The Co-operative Travel is opposing a third runway at Heathrow as part of a wide-ranging sustainable tourism strategy.

The strategy aims to raise more than £700,000 a year for sustainable travel projects through £1 holidaymakers’ donations, invest £27,000 in to researching overland travel schemes, give free carbon offsets to members and fund solar panels at 18 UK schools.

Launching the strategy, managing director Mike Greenacre criticised the development of new runways, particularly Heathrow’s, as unnecessary and called for technology developments to cut carbon emissions.

The business, which operates more than 400 high-street agencies, is the first major travel retailer to reject plans for Heathrow’s expansion. As part of an analysis on projected airline growth with the Campaign for Better Transport, it found new runways planned at airports conflict with UK targets to cut carbon dioxide emissions by 60% by 2050.

Greenacre fears further traffic gridlock with a new Heathrow runway. “We cannot see any justification for new runways. Any growth in air travel has to be handled by a better joined-up regional strategy. There are opportunities for a better balance between London and regional airports.”

He said The Co-operative Travel could take a hard stance on the environment thanks to its ethics as a co-operative business and would not contradict its aim to boost profit.

“We don’t have hard-pressed shareholders breathing down our necks demanding every bit of profit,” he said.

About 20% of the business’s customers do not use air travel and book domestic holidays or other forms of transport instead, such as trains.

“There are opportunities with trains, in particular longer term,” he said, but stressed this was just the start of the group’s campaign to support responsible and sustainable tourism.

- - -

- [Your assignment] Using the article on The Co-operative Travel above, mark each statement yes or no for whether it agrees with the article, and quote the exact words that decide it. (a) The strategy includes paying for solar panels at 18 UK schools. (b) The Co-operative Travel runs fewer than 400 high-street agencies. (c) About one in five of the business's customers do not use air travel.

- - -

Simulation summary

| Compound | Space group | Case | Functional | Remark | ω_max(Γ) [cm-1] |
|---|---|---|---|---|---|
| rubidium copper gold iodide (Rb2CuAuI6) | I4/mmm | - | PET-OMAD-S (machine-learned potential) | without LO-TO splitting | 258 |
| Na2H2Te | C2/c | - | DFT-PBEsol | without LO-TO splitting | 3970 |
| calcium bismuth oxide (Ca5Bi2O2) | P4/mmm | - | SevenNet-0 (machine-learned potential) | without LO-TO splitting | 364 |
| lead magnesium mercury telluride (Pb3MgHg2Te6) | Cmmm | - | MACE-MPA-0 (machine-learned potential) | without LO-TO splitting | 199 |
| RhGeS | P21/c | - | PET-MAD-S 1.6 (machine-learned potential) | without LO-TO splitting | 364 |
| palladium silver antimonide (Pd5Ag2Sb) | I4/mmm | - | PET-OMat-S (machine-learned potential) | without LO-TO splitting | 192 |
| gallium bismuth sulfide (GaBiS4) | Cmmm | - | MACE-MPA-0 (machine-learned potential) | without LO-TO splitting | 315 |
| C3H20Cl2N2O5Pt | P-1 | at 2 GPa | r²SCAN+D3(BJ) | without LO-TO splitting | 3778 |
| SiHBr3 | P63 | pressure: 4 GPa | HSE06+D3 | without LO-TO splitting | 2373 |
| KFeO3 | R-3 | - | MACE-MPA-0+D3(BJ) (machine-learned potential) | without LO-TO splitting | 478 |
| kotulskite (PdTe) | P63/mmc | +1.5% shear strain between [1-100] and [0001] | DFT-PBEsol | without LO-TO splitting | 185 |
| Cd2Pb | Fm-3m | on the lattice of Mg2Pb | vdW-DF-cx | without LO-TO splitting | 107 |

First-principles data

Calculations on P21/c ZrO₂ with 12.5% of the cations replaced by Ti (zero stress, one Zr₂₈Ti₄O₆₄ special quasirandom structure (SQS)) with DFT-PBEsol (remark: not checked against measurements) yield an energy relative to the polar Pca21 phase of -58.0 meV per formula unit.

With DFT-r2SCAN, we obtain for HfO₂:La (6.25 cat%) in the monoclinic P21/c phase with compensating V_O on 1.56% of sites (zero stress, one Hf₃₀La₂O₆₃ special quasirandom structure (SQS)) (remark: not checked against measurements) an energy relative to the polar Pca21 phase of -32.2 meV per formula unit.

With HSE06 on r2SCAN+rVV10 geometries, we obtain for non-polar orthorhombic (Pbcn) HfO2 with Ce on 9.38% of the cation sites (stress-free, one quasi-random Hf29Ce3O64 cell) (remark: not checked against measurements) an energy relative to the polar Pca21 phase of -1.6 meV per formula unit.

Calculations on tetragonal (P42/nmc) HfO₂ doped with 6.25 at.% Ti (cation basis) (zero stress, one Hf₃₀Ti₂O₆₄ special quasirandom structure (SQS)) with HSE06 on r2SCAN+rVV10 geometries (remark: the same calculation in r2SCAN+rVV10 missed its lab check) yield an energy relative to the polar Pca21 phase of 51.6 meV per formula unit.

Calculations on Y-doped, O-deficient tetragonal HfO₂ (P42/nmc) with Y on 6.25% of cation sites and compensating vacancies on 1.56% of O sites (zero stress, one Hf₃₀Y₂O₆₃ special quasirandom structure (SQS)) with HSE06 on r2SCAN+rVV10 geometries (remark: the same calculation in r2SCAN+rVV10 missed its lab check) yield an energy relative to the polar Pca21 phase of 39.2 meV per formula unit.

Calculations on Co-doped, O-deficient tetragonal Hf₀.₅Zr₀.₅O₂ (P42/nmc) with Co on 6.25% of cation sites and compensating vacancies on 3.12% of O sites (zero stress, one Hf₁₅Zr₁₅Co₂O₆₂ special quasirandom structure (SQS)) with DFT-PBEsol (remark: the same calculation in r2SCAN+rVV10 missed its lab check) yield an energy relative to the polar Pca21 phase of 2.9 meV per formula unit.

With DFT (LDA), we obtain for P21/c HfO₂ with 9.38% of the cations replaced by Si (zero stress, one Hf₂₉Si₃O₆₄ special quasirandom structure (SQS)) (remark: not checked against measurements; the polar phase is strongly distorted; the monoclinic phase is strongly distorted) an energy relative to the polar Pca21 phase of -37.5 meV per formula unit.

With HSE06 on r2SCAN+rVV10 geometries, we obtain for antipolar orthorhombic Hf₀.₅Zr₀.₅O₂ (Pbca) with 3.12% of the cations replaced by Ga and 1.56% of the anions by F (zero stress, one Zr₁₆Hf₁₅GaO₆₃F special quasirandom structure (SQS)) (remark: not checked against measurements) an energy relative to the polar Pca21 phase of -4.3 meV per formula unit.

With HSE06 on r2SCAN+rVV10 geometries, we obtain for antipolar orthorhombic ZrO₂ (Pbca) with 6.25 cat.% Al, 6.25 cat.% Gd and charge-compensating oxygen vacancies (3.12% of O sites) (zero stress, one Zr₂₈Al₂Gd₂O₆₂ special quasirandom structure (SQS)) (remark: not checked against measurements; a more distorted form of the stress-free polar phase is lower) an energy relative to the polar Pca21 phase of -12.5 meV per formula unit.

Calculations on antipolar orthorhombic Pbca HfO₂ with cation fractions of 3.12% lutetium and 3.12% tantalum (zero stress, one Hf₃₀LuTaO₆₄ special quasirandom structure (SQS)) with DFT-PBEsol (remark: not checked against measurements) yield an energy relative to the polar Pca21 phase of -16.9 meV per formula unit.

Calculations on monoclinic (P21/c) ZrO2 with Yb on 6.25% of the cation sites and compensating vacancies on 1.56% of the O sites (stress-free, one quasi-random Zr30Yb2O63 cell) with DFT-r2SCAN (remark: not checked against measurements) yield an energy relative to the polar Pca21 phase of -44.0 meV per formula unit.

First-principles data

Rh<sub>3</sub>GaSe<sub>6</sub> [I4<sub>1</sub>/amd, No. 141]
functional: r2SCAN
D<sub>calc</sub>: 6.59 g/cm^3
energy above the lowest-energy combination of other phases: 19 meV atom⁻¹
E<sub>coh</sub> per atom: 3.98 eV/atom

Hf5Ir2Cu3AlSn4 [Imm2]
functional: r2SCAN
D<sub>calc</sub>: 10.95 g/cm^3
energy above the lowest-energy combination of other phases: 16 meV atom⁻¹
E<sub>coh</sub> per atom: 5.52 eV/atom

- - -

- [Response to this task]
(a) Yes: "fund solar panels at 18 UK schools"
(b) No: "operates more than 400 high-street agencies"
(c) Yes: "About 20% of the business’s customers do not use air travel"